Near-manic consumer demand during South Africa’s real estate boom, which peaked in 2004, impacted on the country’s property sector in a number of ways.

It depleted stock levels to record lows, which in turn encouraged sellers to set premium prices -and saw buyers pay them - says Mike Bester, CEO of Realty 1 International Property Group. In so doing, entry level affordability was dealt a harsh blow, while the average middle market price soared, hitting R950 000 in September, according to Absa.

It also caused a proliferation of estate agent wannabes, many of whom lacked even the most basic training and skills, yet managed to make a living out of the market because it was essentially driving itself at that time.

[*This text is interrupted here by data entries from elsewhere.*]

Relaxed structures: CuIn

The outermost plane of In on both faces of a (10-10) film of CuIn was replaced by Al, Sn or Au. The film has 14 atoms in its cell. They relaxed, at the in-plane lattice that an earlier step gave it.

A (10-10) film of CuIn, about 11 Å thick, relaxed in PBEsol (Quantum ESPRESSO):
14
Lattice="5.2865 0 0 0 4.4762 0 0 0 22.1587" pbc="T T F"
In 2.643 0 6.371
Cu 0 0 6.64
In 0 2.238 7.867
Cu 1.327 0 8.815
Cu 3.959 0 8.815
In 2.643 2.238 9.498
In 0 0 11.079
Cu 2.643 0 11.079
In 2.643 2.238 12.661
Cu 1.327 0 13.344
Cu 3.959 0 13.344
In 0 2.238 14.292
Cu 0 0 15.518
In 2.643 0 15.787

A (10-10) film of CuIn, about 11 Å thick, with Al for the outermost In, relaxed in PBEsol (Quantum ESPRESSO):
14
Lattice="5.2865 0 0 0 4.4762 0 0 0 22.4409" pbc="T T F"
Cu 0 0 6.796
Al 2.643 0 6.821
In 0 2.238 7.978
Cu 1.325 0 8.952
Cu 3.962 0 8.952
In 2.643 2.238 9.652
In 0 0 11.22
Cu 2.643 0 11.22
In 2.643 2.238 12.789
Cu 1.325 0 13.489
Cu 3.962 0 13.489
In 0 2.238 14.463
Cu 0 0 15.645
Al 2.643 0 15.62

A (10-10) film of CuIn, about 11 Å thick, with Sn for the outermost In, relaxed in PBEsol (Quantum ESPRESSO):
14
Lattice="5.2865 0 0 0 4.4762 0 0 0 22.4409" pbc="T T F"
Sn 2.643 0 6.551
Cu 0 0 6.766
In 0 2.238 7.983
Cu 1.336 0 8.938
Cu 3.951 0 8.938
In 2.643 2.238 9.664
In 0 0 11.22
Cu 2.643 0 11.22
In 2.643 2.238 12.777
Cu 1.336 0 13.503
Cu 3.951 0 13.503
In 0 2.238 14.458
Cu 0 0 15.675
Sn 2.643 0 15.89

A (10-10) film of CuIn, about 11 Å thick, with Au for the outermost In, relaxed in PBEsol (Quantum ESPRESSO):
14
Lattice="5.2865 0 0 0 4.4762 0 0 0 22.4409" pbc="T T F"
Cu 0 0 6.808
Au 2.643 0 6.812
In 0 2.238 8.042
Cu 1.312 0 8.977
Cu 3.975 0 8.977
In 2.643 2.238 9.671
In 0 0 11.22
Cu 2.643 0 11.22
In 2.643 2.238 12.77
Cu 1.312 0 13.464
Cu 3.975 0 13.464
In 0 2.238 14.399
Cu 0 0 15.633
Au 2.643 0 15.628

With stock levels up again, buying activity down and consumers reeling from a series of interest rate hikes and the implementation of tough new credit legislation, however, today’s market is becoming increasingly intolerant of agents who do not add value to both the marketing and selling processes, says Bester.

According to a spokesperson for the Estate Agency Affairs Board (EAAB), the number of registered estate agents exceeded 84 000 in September this year but Bester says this figure is likely to start reducing as market conditions become more exacting. “While properties tended to sell themselves during the heydays, sometimes for more than the original asking price, we’ve entered a buyer’s market in which stock, particularly in the middle and upper markets, is fairly plentiful. It’s also a market in which negotiations between buyer and seller have become the norm and properties are frequently selling for less than asking price.”

This altered state of the market, further characterized by rising levels of buyer and seller knowledge of real estate, is putting the spotlight directly on agents’ abilities, he says, which will ultimately lead to under-trained and less-than-committed operators falling by the wayside.

Says Bester: “Deal brokering has become a major feature of the current property market, with sellers and buyers increasingly relying on professionals to put together deals and make them work. Having a willing buyer and a willing seller is only half the recipe of a successful sale today – it also requires a high level of skill on the part of the agent in terms of being able to find a common meeting place between the two parties.”

He continues: “Today’s successful buyers and sellers have become those who elect to work with educated professionals whose ability extends far beyond listing a property or showing people around. While charging similar commissions to those of the hacks, they have the skills to separate lookers from buyers, filter phone calls and create excitement around their property listings.”

They are also knowledgeable about the neighbourhood and the local market, and therefore able to assist sellers with pricing and marketing plans, and buyers with relevant advice. In addition, they work within an established infrastructure that offers not only an effective administrative system but also an active website and internet-based marketing, he says. “They also have access to expert advice in all related sectors, from conveyancing attorneys to mortgage originators.”

“This is the agent buyers and sellers need to secure to create the requisite negotiating environment in which deals are successfully closed. This is also the agent who will be there for them long after the contract is signed,” Bester emphasizes.